Assignment –
Your answer must match the data word for word.

Information provided –
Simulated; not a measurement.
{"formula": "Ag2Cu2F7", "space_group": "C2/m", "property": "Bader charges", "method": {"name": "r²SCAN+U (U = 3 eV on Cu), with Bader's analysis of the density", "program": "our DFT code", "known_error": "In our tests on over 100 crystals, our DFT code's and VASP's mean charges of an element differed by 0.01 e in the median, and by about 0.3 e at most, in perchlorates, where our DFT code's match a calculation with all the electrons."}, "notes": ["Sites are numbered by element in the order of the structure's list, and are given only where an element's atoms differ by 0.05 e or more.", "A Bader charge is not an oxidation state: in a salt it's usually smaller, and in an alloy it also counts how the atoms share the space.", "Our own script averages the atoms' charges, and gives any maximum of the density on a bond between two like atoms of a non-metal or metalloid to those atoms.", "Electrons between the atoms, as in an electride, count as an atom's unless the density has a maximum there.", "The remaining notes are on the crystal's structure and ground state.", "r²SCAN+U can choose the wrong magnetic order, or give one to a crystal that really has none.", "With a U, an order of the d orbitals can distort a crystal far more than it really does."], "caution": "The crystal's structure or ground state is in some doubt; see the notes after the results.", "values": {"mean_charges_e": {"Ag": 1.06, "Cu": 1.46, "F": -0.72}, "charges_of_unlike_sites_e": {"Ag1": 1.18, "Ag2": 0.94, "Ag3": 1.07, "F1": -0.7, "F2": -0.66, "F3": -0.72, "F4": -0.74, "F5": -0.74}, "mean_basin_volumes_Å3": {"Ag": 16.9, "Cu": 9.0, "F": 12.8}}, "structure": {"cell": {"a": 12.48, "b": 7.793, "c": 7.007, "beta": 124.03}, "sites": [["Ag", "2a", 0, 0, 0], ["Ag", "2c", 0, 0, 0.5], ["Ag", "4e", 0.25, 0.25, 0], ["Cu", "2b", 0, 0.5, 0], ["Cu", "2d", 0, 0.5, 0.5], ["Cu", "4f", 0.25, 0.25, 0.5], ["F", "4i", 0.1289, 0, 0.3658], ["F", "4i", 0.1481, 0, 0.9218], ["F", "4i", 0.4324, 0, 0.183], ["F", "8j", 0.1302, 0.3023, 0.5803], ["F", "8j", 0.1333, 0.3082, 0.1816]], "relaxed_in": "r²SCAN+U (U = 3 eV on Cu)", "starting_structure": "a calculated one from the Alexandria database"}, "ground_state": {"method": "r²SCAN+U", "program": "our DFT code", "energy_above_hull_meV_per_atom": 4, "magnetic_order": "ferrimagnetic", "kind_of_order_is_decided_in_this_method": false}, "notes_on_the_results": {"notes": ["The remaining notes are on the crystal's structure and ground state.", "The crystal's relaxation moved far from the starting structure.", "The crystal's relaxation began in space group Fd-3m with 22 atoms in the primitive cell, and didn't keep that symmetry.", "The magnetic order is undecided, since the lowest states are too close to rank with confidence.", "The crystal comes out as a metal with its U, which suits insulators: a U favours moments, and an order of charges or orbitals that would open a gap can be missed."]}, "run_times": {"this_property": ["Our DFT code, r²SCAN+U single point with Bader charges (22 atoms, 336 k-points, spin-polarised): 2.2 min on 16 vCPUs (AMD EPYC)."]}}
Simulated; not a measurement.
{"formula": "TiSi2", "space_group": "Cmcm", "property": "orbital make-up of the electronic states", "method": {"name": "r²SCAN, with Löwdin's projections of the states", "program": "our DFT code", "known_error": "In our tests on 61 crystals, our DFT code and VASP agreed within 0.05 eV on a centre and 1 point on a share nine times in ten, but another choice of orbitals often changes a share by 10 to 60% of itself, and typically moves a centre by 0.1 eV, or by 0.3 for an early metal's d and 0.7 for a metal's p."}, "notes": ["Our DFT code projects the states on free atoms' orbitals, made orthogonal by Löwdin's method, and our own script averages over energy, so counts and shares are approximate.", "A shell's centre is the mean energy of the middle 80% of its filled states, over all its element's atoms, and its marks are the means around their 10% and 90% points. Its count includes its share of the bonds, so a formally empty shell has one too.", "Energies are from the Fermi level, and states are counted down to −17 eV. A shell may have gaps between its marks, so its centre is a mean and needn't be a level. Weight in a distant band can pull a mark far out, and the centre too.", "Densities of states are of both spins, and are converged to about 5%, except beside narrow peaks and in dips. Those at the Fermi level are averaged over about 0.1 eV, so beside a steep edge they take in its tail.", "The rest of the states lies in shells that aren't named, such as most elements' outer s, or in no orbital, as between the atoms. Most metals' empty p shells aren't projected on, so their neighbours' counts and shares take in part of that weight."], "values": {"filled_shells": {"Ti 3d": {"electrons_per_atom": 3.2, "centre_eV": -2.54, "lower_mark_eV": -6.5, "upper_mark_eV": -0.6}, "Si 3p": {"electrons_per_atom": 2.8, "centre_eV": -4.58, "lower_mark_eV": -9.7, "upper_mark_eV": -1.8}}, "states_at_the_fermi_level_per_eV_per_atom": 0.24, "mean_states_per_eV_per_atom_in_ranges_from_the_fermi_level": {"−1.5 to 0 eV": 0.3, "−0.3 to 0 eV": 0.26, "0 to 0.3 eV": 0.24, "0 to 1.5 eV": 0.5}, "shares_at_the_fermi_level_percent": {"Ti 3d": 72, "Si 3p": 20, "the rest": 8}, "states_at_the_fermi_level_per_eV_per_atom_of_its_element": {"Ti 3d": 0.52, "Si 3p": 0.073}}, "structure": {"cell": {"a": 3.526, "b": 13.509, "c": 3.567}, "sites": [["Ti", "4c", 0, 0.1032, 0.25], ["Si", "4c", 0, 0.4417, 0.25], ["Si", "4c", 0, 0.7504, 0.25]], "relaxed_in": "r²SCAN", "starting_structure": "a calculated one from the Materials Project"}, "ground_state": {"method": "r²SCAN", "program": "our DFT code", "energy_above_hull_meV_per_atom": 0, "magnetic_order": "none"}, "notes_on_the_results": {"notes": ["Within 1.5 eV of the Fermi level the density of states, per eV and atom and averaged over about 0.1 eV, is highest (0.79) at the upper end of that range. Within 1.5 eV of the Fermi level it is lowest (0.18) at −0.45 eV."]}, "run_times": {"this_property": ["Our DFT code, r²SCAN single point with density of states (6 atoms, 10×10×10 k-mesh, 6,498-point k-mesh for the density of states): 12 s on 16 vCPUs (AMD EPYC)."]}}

Problem solution –
Simulated; not a measurement.
{"formula": "Ag2Cu2F7", "space_group": "C2/m", "property": "Bader charges", "method": {"name": "r²SCAN+U (U = 3 eV on Cu), with Bader's analysis of the density", "program": "our DFT code", "known_error": "In our tests on over 100 crystals, our DFT code's and VASP's mean charges of an element differed by 0.01 e in the median, and by about 0.3 e at most, in perchlorates, where our DFT code's match a calculation with all the electrons."}, "notes": ["Sites are numbered by element in the order of the structure's list, and are given only where an element's atoms differ by 0.05 e or more.", "A Bader charge is not an oxidation state: in a salt it's usually smaller, and in an alloy it also counts how the atoms share the space.", "Our own script averages the atoms' charges, and gives any maximum of the density on a bond between two like atoms of a non-metal or metalloid to those atoms.", "Electrons between the atoms, as in an electride, count as an atom's unless the density has a maximum there.", "The remaining notes are on the crystal's structure and ground state.", "r²SCAN+U can choose the wrong magnetic order, or give one to a crystal that really has none.", "With a U, an order of the d orbitals can distort a crystal far more than it really does."], "caution": "The crystal's structure or ground state is in some doubt; see the notes after the results.", "values": {"mean_charges_e": {"Ag": 1.06, "Cu": 1.46, "F": -0.72}, "charges_of_unlike_sites_e": {"Ag1": 1.18, "Ag2": 0.94, "Ag3": 1.07, "F1": -0.7, "F2": -0.66, "F3": -0.72, "F4": -0.74, "F5": -0.74}, "mean_basin_volumes_Å3": {"Ag": 16.9, "Cu": 9.0, "F": 12.8}}, "structure": {"cell": {"a": 12.48, "b": 7.793, "c": 7.007, "beta": 124.03}, "sites": [["Ag", "2a", 0, 0, 0], ["Ag", "2c", 0, 0, 0.5], ["Ag", "4e", 0.25, 0.25, 0], ["Cu", "2b", 0, 0.5, 0], ["Cu", "2d", 0, 0.5, 0.5], ["Cu", "4f", 0.25, 0.25, 0.5], ["F", "4i", 0.1289, 0, 0.3658], ["F", "4i", 0.1481, 0, 0.9218], ["F", "4i", 0.4324, 0, 0.183], ["F", "8j", 0.1302, 0.3023, 0.5803], ["F", "8j", 0.1333, 0.3082, 0.1816]], "relaxed_in": "r²SCAN+U (U = 3 eV on Cu)", "starting_structure": "a calculated one from the Alexandria database"}, "ground_state": {"method": "r²SCAN+U", "program": "our DFT code", "energy_above_hull_meV_per_atom": 4, "magnetic_order": "ferrimagnetic", "kind_of_order_is_decided_in_this_method": false}, "notes_on_the_results": {"notes": ["The remaining notes are on the crystal's structure and ground state.", "The crystal's relaxation moved far from the starting structure.", "The crystal's relaxation began in space group Fd-3m with 22 atoms in the primitive cell, and didn't keep that symmetry.", "The magnetic order is undecided, since the lowest states are too close to rank with confidence.", "The crystal comes out as a metal with its U, which suits insulators: a U favours moments, and an order of charges or orbitals that would open a gap can be missed."]}, "run_times": {"this_property": ["Our DFT code, r²SCAN+U single point with Bader charges (22 atoms, 336 k-points, spin-polarised): 2.2 min on 16 vCPUs (AMD EPYC)."]}}
Simulated; not a measurement.
{"formula": "TiSi2", "space_group": "Cmcm", "property": "orbital make-up of the electronic states", "method": {"name": "r²SCAN, with Löwdin's projections of the states", "program": "our DFT code", "known_error": "In our tests on 61 crystals, our DFT code and VASP agreed within 0.05 eV on a centre and 1 point on a share nine times in ten, but another choice of orbitals often changes a share by 10 to 60% of itself, and typically moves a centre by 0.1 eV, or by 0.3 for an early metal's d and 0.7 for a metal's p."}, "notes": ["Our DFT code projects the states on free atoms' orbitals, made orthogonal by Löwdin's method, and our own script averages over energy, so counts and shares are approximate.", "A shell's centre is the mean energy of the middle 80% of its filled states, over all its element's atoms, and its marks are the means around their 10% and 90% points. Its count includes its share of the bonds, so a formally empty shell has one too.", "Energies are from the Fermi level, and states are counted down to −17 eV. A shell may have gaps between its marks, so its centre is a mean and needn't be a level. Weight in a distant band can pull a mark far out, and the centre too.", "Densities of states are of both spins, and are converged to about 5%, except beside narrow peaks and in dips. Those at the Fermi level are averaged over about 0.1 eV, so beside a steep edge they take in its tail.", "The rest of the states lies in shells that aren't named, such as most elements' outer s, or in no orbital, as between the atoms. Most metals' empty p shells aren't projected on, so their neighbours' counts and shares take in part of that weight."], "values": {"filled_shells": {"Ti 3d": {"electrons_per_atom": 3.2, "centre_eV": -2.54, "lower_mark_eV": -6.5, "upper_mark_eV": -0.6}, "Si 3p": {"electrons_per_atom": 2.8, "centre_eV": -4.58, "lower_mark_eV": -9.7, "upper_mark_eV": -1.8}}, "states_at_the_fermi_level_per_eV_per_atom": 0.24, "mean_states_per_eV_per_atom_in_ranges_from_the_fermi_level": {"−1.5 to 0 eV": 0.3, "−0.3 to 0 eV": 0.26, "0 to 0.3 eV": 0.24, "0 to 1.5 eV": 0.5}, "shares_at_the_fermi_level_percent": {"Ti 3d": 72, "Si 3p": 20, "the rest": 8}, "states_at_the_fermi_level_per_eV_per_atom_of_its_element": {"Ti 3d": 0.52, "Si 3p": 0.073}}, "structure": {"cell": {"a": 3.526, "b": 13.509, "c": 3.567}, "sites": [["Ti", "4c", 0, 0.1032, 0.25], ["Si", "4c", 0, 0.4417, 0.25], ["Si", "4c", 0, 0.7504, 0.25]], "relaxed_in": "r²SCAN", "starting_structure": "a calculated one from the Materials Project"}, "ground_state": {"method": "r²SCAN", "program": "our DFT code", "energy_above_hull_meV_per_atom": 0, "magnetic_order": "none"}, "notes_on_the_results": {"notes": ["Within 1.5 eV of the Fermi level the density of states, per eV and atom and averaged over about 0.1 eV, is highest (0.79) at the upper end of that range. Within 1.5 eV of the Fermi level it is lowest (0.18) at −0.45 eV."]}, "run_times": {"this_property": ["Our DFT code, r²SCAN single point with density of states (6 atoms, 10×10×10 k-mesh, 6,498-point k-mesh for the density of states): 12 s on 16 vCPUs (AMD EPYC)."]}}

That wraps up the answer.